There was an old wind up alarm clock on the dresser. My Mom suggested that since the clock didn't work that I use my new screwdrivers and take the clock apart to fix it. She told me that clocks are oiled with walnut oil and she had some in the kitchen Mom spread an old sheet on the bed beside me. She told me to take the clock apart front to rear and clockwise and put the parts in order as I took the clock apart; then to reverse the order when I had cleaned and oiled each part.
That was my first experience at fixing anything. I reduced that clock to one piece each, cleaned, oiled and reassembled it. By golly, I was even surprised it really did work when I finished. It took me all day laying on one side of the bed and the clock all torn apart on the other side, but I was out of my Mom's hair and occupied.
Maybe this is why I have 17 clocks around my desk and why I have saved the silver pocket watch my Dad [H. Ray] received in 1913 for selling the most "Saturday Evening Post" when he was 13 years old.
While Dad was in Paris in WW 1, he purchased a gold pocket watch which I still have and treasure. I have two special wrist watches which some day one of my kids or grandkids will say my Dad or my Grandpa wore this gold watch on his wrist for over 50 years. And this silver watch he purchased in the PX during basic training at Fort Riley, Kansas. He wore it in the military and after he came home he wore it after work every day and put the gold dress watch on the dresser.
At this tender age I had already worked at my job for over 2 years. It was a simple job. But it was steady employment for a kid of 7 years old. You see I walked an old lady's dog every afternoon after school for 50 cents a week. But it was enough to buy my first bicycle from my cub master.

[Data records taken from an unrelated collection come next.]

Calculated properties

Q: What does PET-OMat-S (machine-learned potential) give for the (001) surface of K (Im-3m) (15.6 Å film)?
A: The E_surf is 0.08 J/m².
Experiment gives K (bcc, Im-3m) a mean surface energy of 0.149 J/m².

Task: estimate the WC result for the (111) surface of Co (cobalt metal) (Fm-3m) (10.0 Å thin film) (remark: doubtful: it includes the strain energy of another functional's geometry).
Answer: E_surf 2.44 J/m²
In experiments on Co (Fm-3m), the mean surface energy is 2.282 J/m² (high temperature, near melting point).

Task: estimate the PBE+D3(BJ) result for a sheet of TiSn2SSe5 (Cm) (1 layer).
Answer: density of states N(E) averaged over approximately E_F ± 0.2 eV 0.232 states/eV per atom

Q: What does revPBE give for the point defect Mo_W in W (wolfram) (1/32 substitution)?
A: The density of states N(E) averaged over approximately E_F ± 0.4 eV is 0.469 states/eV per atom.

Q: What does PET-MAD-S 1.6 (machine-learned potential) give for cubic potassium tetrahydridoborate (110) (F-43m) (9.5 Å thin film)?
A: The E_surf is 0.29 J/m².

Q: What does DFT-PBE give for Y2ScInN4 (010) (C2/m) (8.4 Å thin film)?
A: The ionisation energy is 3.13 eV.

Q: What does DFT-PBEsol give for Ti2NbCN2 (001) (Immm) (13.7 Å thin film)?
A: The E_surf is 2.68 J/m².

Q: What does DFT-PBE give for the (010) surface of WGeSi (Cmmm) (12.1 Å film)?
A: The density of states N(E) averaged over approximately E_F ± 0.2 eV is 0.485 states/eV per atom.

Q: What does PW91 give for body-centered cubic gold (001) (5.0 Å thin film) (remark: doubtful: it includes the strain energy of another functional's geometry)?
A: The E_surf is 1.03 J/m².
Experimentally, Au (Fm-3m) has a mean surface energy of 1.41 J/m² (near melting point).

Q: What does DFT-HSE06 give for the (010) surface of Pb4SnSe5 (R-3m) (4.3 Å film)?
A: The ionisation energy is 5.03 eV.

Task: estimate the DFT (LDA) result for the (111) surface of Ni (Fm-3m) (12.2 Å film).
Answer: work function Φ 5.12 eV
In experiments on it, the work function is 5.3 eV ((111) face).

Task: estimate the DFT-HSE06 result for the (0001) surface of β-Ge3N4 (P63/m) (6.2 Å film).
Answer: calculated VBM–CBM gap 2.16 eV

Task: estimate the GFN1-xTB (tight binding) result for Si3CGe2 (P3m1).
Answer: density of states N(E) averaged over approximately E_F ± 0.4 eV 0.107 states/eV per atom

Q: What does DFT-PBEsol give for Sc2CO (10-10) (R-3m) (3.7 Å thin film)?
A: The work function Φ is 3.21 eV.

Task: estimate the DFT-r2SCAN result for the point defect V_Cr (q = 0) in cubic Laves phase NbCr2 (24-atom simulation cell, Nb-rich chemical potentials).
Answer: formation energy 2.91 eV

Task: estimate the DFT (LDA) result for the point defect C_i (q = 0) in La3Si3Sb (P-6m2) (vs. pure elements, 28 atoms/cell).
Answer: formation energy 1.34 eV

Task: estimate the DFT-PBE result for TaNbAsP (010) (Imm2) (6.8 Å thin film).
Answer: mean nearest-neighbour distance 2.522 angstrom, film thickness measured between the outermost atomic centers 5.644 angstrom and closest atom–atom distance 2.475 angstrom

Task: estimate the SevenNet-l3i5 (machine-learned potential) result for FeNi2 (I4/mmm).
Answer: elastic constant C44 115.5 GPa

Q: What does PBE+D3(BJ) give for Ga4GeS8 (C2/m) (remark: doubtful: it includes the strain energy of another functional's geometry)?
A: The heat of formation is -0.59 eV/atom.

Task: estimate the DFT-PBEsol result for Zn3CdAs8 (C222) (remark: doubtful: the gap is so narrow that the bands may be inverted).
Answer: electron effective mass 0.18 mₑ

Q: What does AM05 give for PdNiSi2 (Pmn21)?
A: The density of states N(E) averaged over approximately E_F ± 0.4 eV is 0.300 states/eV per atom.

Task: estimate the WC result for Si3H (P-3m1).
Answer: hole effective mass m_h* harmonically averaged over directions 0.306 mₑ

Task: estimate the DFT-PBE result for a neutral vanadium antisite on the Ta site in TaV4Mo (F-43m) (supercell size: 24 atoms).
Answer: density of states N(E) averaged over approximately E_F ± 0.4 eV 0.721 states/eV per atom

Task: estimate the MACE-MPA-0 (machine-learned potential) result for HfTi2SiO8 (Pm).
Answer: heat of formation -3.14 eV/atom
With hybrid DFT (HSE06), we obtain for Sc₄AsSe₄ (I4/m) a computed band gap of 0.00 eV.

Calculations on Al substituting for Zn in ZrAgZn2 (Fm-3m) (1 in 16) with DFT (r2SCAN) yield a density of electronic states g(E) within roughly 0.4 eV on either side of the Fermi level of 0.409 states/eV per atom.

With DFT (r2SCAN), we obtain for a (001) film of Pd₂Te (about 12 Å thick, with Ag for the outermost Pd) a vacuum work function of 3.91 eV.

Calculations on Cd₂OS (Pnma) with DFT (r2SCAN) yield a computed largest energy gap near the Fermi level of 0.537 eV and a computed energy gap between occupied and unoccupied states of 0.537 eV.

Calculations on the (100) surface of IrPt3 (P4/nmm) (8.2 Å film) with HSEsol (remark: doubtful: it includes the strain energy of another functional's geometry) yield a surface formation energy of 2.67 J/m2.

Calculations on the (110) surface of TaW2Mo8 (C2/m) (8.3 Å film) with DFT (PBEsol) yield a surface formation energy of 3.54 J/m2.

With DFT (r2SCAN), we obtain for PtAuGa₂ (Pmc2₁) a formation energy per atom of -0.48 eV/atom.

Calculations on the (112̄0) Ti₄GaSn surface (P6̄m2) (9.2 Å film) with DFT (r2SCAN) yield a density of electronic states g(E) within roughly 0.2 eV on either side of the Fermi level of 1.084 states/eV per atom.

Calculations on the (001) GdLuO₃ surface (Pnma) (5.6 Å film) with hybrid DFT (HSE06) yield a maximum local spin moment of 6.946 μ_B.

With HSE12s, we obtain for the (010) cementite-type Cr₃C surface (16.5 Å film) a computed band gap of 0.00 eV.

With DFT (r2SCAN), we obtain for a neutral zinc-site vacancy (site 3 of 4) in CdZn₂Se₂Te (Cm) (36-atom cell) an average nearest-neighbor outward relaxation at the defect site of -0.077 Å and a max. displacement of host atoms of 0.176 Å.

Calculations on the (001) RhAs₂ surface (P2₁/c) (5.6 Å film) with vdW-DF-cx (remark: doubtful: it includes the strain energy of another functional's geometry) yield a surface formation energy of 1.33 J/m2.

Calculations on LaYTa2O8 (C2) with MACE-MPA-0+D3(BJ) (machine-learned potential) yield a formation energy per atom of -3.47 eV/atom.

With rev-vdW-DF2, we obtain for copper replacing platinum (site 3 of 3) in RhPt₅ (P4/mmm) (1 in 45) (remark: doubtful: it includes the strain energy of another functional's geometry) a substitution energy of -0.14 eV.

With PBEsol+DMFT, we obtain for La3Co2Ni4 (C2/m) a maximum long-time d-shell magnetic moment in the paramagnetic phase of 0.443 μ_B, a highest instantaneous on-site magnetic moment of the d electrons of 1.503 μ_B and a quasiparticle mass enhancement of 1.582.

With DFT (r2SCAN), we obtain for Ti₃Ir₂CoGa₂Al (Amm2) a magnetic moment per atom of 0.04 μB/atom.

With rev-vdW-DF2, we obtain for Y₁₃PbAs₇Sb₇ (R3) a density of electronic states g(E) within roughly 0.4 eV on either side of the Fermi level of 0.237 states/eV per atom.

With PET-OMAD-S (machine-learned potential), we obtain for RuCuAl4 (P4/nbm) a formation energy per atom of -0.30 eV/atom.

Calculations on niobium replacing titanium (site 1 of 5) in TiAl (P3m1) (1 in 20) with r2SCAN+SOC yield a density of electronic states g(E) within roughly 0.4 eV on either side of the Fermi level of 0.817 states/eV per atom.

With rSCAN, we obtain for Ti₂AlO (P6₃/mmc) a density of electronic states g(E) within roughly 0.4 eV on either side of the Fermi level of 0.582 states/eV per atom.

Calculations on Bi substituting for Sn in SnSb11 (P3m1) (1 in 4) with DFT (r2SCAN) yield a lattice constant a of 4.320 Å, a cell parameter along the c axis of 23.39 Å, a mean dopant–neighbour distance over the 6 closest atoms of 3.224 Å and a volume change per atom of 0.620 %.

Calculations on the (101̄0) Ti₂ZnAl₃ surface (P6₃/mmc) (13.3 Å film) with hybrid DFT (HSE06) (remark: doubtful: it includes the strain energy of another functional's geometry) yield a surface formation energy of 1.76 J/m2.

Calculations on ordered CuHg₂AlTe₀.₅Se₃.₅ (Pm) with DFT (PBEsol) yield a formation energy per atom of -0.35 eV/atom.

Calculations on a neutral germanium-site vacancy (site 2 of 2) in Si₄C₃Ge (Pm) (32-atom cell) with DFT (PBEsol) yield a density of electronic states g(E) within roughly 0.4 eV on either side of the Fermi level of 0.138 states/eV per atom.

r2SCAN meta-GGA predicts that H_i in a-In-Ga-Zn-O (In:Ga:Zn = 2:1:1) (charge state q = -1, hydroxyl with r(O–Zn) = 2.11 Å, r(O–In) = 2.22, 2.26 Å and r(H···O) = 2.04 Å to the next O) (remark: a learned potential made the glass; this method's wavenumbers just missed their lab check) has an O-H stretching frequency in the harmonic approximation of 3706 cm^-1, an O–H bond length of 0.967 Å and a net Bader charge of H of 0.59 e.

The bike was in a lot of pieces in a bushel basket in the back of his garage. I took my 50 cents a week that I had saved and paid him $2.50 which included the basket. I had to buy tires and tubes and a couple of other items. The total cost of that bicycle added up to less than $10.00 and it took almost 6 months of walking that dog to pay for it. That was the second project I worked on by myself, I didn't get to use those new screwdrivers, but I figured if I could take apart a clock and put it back together, that I should not have much problem with a bike, although some one else took the bike apart and couldn't put it back together.
I guess all the encouragement to be independent that I got from my Mom and Dad [H. Ray] paid me well at an early age. That independence has lasted me all my life.
John
Storytelling adds substance to names and dates chiseled in granite and keeps memories alive.